▸ Reading text:
........

Error Queries#
Functions | |
| amdsmi_status_t | amdsmi_get_gpu_ecc_count (amdsmi_processor_handle processor_handle, amdsmi_gpu_block_t block, amdsmi_error_count_t *ec) |
| Retrieve the error counts for a GPU block. It is not supported on virtual machine guest. More... | |
| amdsmi_status_t | amdsmi_get_gpu_ecc_enabled (amdsmi_processor_handle processor_handle, uint64_t *enabled_blocks) |
| Retrieve the enabled ECC bit-mask. It is not supported on virtual machine guest. More... | |
| amdsmi_status_t | amdsmi_get_gpu_ecc_status (amdsmi_processor_handle processor_handle, amdsmi_gpu_block_t block, amdsmi_ras_err_state_t *state) |
| Retrieve the ECC status for a GPU block. It is not supported on virtual machine guest. More... | |
| amdsmi_status_t | amdsmi_status_code_to_string (amdsmi_status_t status, const char **status_string) |
| Get a description of a provided AMDSMI error status. More... | |
Detailed Description
These functions provide error information about AMDSMI calls as well as device errors.
Function Documentation
◆ amdsmi_get_gpu_ecc_count()
| amdsmi_status_t amdsmi_get_gpu_ecc_count | ( | amdsmi_processor_handle | processor_handle, |
| amdsmi_gpu_block_t | block, | ||
| amdsmi_error_count_t * | ec | ||
| ) |
Retrieve the error counts for a GPU block. It is not supported on virtual machine guest.
Given a processor handle processor_handle, an amdsmi_gpu_block_t block and a pointer to an amdsmi_error_count_t ec, this function will write the error count values for the GPU block indicated by block to memory pointed to by ec.
- Parameters
-
[in] processor_handle a processor handle [in] block The block for which error counts should be retrieved [in,out] ec A pointer to an amdsmi_error_count_t to which the error counts should be written If this parameter is nullptr, this function will return AMDSMI_STATUS_INVAL if the function is supported with the provided, arguments and AMDSMI_STATUS_NOT_SUPPORTED if it is not supported with the provided arguments.
- Returns
- amdsmi_status_t | AMDSMI_STATUS_SUCCESS on success, non-zero on fail
◆ amdsmi_get_gpu_ecc_enabled()
| amdsmi_status_t amdsmi_get_gpu_ecc_enabled | ( | amdsmi_processor_handle | processor_handle, |
| uint64_t * | enabled_blocks | ||
| ) |
Retrieve the enabled ECC bit-mask. It is not supported on virtual machine guest.

........

▸ Task to carry out: List the names of all the functions in the table under "Functions" in the Error Queries text, in the order they appear there.

▸ Provided material:
........

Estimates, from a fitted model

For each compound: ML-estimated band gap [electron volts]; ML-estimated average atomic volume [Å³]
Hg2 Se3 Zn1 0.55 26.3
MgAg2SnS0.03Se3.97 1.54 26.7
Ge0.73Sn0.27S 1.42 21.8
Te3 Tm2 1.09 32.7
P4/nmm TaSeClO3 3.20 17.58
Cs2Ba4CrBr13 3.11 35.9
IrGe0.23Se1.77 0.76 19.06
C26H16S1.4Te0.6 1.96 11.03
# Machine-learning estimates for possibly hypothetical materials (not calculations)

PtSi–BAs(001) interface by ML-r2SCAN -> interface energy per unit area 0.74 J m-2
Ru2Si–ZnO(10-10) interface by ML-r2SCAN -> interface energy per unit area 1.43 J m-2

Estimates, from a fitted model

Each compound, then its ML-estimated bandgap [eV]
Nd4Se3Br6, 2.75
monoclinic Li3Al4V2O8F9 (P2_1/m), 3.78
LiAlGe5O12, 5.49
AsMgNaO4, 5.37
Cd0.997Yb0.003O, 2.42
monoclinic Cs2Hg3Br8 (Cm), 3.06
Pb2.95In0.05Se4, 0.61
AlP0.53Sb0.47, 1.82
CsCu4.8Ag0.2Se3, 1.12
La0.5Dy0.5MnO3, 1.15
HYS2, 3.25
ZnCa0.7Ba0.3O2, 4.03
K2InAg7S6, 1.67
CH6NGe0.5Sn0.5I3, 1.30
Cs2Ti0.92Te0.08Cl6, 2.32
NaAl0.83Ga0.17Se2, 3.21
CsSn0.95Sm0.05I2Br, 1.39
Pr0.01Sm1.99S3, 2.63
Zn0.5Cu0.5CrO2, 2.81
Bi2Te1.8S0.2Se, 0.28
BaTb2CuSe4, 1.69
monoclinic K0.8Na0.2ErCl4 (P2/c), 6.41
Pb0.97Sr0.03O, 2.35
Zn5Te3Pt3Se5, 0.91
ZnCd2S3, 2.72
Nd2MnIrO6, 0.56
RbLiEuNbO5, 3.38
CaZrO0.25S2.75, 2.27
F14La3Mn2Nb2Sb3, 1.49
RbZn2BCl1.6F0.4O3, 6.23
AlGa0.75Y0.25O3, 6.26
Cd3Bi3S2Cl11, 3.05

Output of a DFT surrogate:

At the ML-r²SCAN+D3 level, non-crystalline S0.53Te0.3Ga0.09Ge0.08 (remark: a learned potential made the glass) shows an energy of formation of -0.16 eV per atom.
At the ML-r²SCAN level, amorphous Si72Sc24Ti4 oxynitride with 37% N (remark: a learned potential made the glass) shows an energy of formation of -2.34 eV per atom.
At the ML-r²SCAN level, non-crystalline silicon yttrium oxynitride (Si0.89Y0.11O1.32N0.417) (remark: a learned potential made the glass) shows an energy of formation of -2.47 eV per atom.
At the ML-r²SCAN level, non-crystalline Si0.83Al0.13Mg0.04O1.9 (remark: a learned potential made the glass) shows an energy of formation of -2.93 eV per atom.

........

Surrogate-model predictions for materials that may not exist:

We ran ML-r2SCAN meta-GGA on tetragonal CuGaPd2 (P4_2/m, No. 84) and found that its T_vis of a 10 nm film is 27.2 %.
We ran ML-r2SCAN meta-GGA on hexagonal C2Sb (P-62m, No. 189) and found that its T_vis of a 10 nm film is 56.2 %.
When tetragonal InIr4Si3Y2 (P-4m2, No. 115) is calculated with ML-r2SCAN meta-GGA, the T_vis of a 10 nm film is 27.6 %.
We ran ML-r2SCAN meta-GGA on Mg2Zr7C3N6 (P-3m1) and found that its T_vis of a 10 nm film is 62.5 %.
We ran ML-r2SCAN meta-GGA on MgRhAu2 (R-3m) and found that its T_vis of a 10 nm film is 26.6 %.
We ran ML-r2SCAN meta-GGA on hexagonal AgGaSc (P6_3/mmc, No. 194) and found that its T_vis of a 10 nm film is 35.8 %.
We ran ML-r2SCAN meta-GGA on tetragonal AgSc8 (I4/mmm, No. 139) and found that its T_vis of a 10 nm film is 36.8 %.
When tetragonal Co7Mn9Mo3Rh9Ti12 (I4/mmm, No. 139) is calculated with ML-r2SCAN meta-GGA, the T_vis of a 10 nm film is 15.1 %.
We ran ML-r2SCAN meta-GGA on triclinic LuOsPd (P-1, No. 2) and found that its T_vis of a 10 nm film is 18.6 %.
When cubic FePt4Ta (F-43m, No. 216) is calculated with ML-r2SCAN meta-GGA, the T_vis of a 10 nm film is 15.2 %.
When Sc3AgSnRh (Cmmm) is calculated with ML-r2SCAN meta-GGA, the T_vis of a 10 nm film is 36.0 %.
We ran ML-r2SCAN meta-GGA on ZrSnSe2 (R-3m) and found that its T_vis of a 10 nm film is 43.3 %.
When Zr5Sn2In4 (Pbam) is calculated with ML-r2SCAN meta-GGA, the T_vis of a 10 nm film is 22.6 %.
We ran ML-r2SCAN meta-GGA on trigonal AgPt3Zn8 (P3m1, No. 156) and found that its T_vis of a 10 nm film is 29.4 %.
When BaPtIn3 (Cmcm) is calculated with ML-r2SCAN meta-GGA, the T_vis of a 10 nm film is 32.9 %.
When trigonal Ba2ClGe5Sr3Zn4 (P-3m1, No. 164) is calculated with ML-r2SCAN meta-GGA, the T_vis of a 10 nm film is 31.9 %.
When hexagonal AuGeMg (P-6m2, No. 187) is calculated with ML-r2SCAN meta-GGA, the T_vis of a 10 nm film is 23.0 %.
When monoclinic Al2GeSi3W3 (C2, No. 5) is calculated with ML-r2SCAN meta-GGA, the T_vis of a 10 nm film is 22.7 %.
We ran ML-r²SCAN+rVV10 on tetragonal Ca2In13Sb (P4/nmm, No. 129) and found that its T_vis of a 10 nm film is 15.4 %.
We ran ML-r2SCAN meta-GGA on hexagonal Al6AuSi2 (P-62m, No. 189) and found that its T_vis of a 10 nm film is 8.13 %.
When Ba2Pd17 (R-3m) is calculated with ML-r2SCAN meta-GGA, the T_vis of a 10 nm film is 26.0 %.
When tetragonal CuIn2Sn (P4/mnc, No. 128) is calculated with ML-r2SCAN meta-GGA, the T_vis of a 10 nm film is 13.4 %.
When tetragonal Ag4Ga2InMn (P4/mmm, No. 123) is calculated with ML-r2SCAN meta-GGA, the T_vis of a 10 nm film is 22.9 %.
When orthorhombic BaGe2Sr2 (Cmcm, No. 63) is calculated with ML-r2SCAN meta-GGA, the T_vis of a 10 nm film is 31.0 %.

........

▸ Response area:
amdsmi_get_gpu_ecc_count
amdsmi_get_gpu_ecc_enabled
amdsmi_get_gpu_ecc_status
amdsmi_status_code_to_string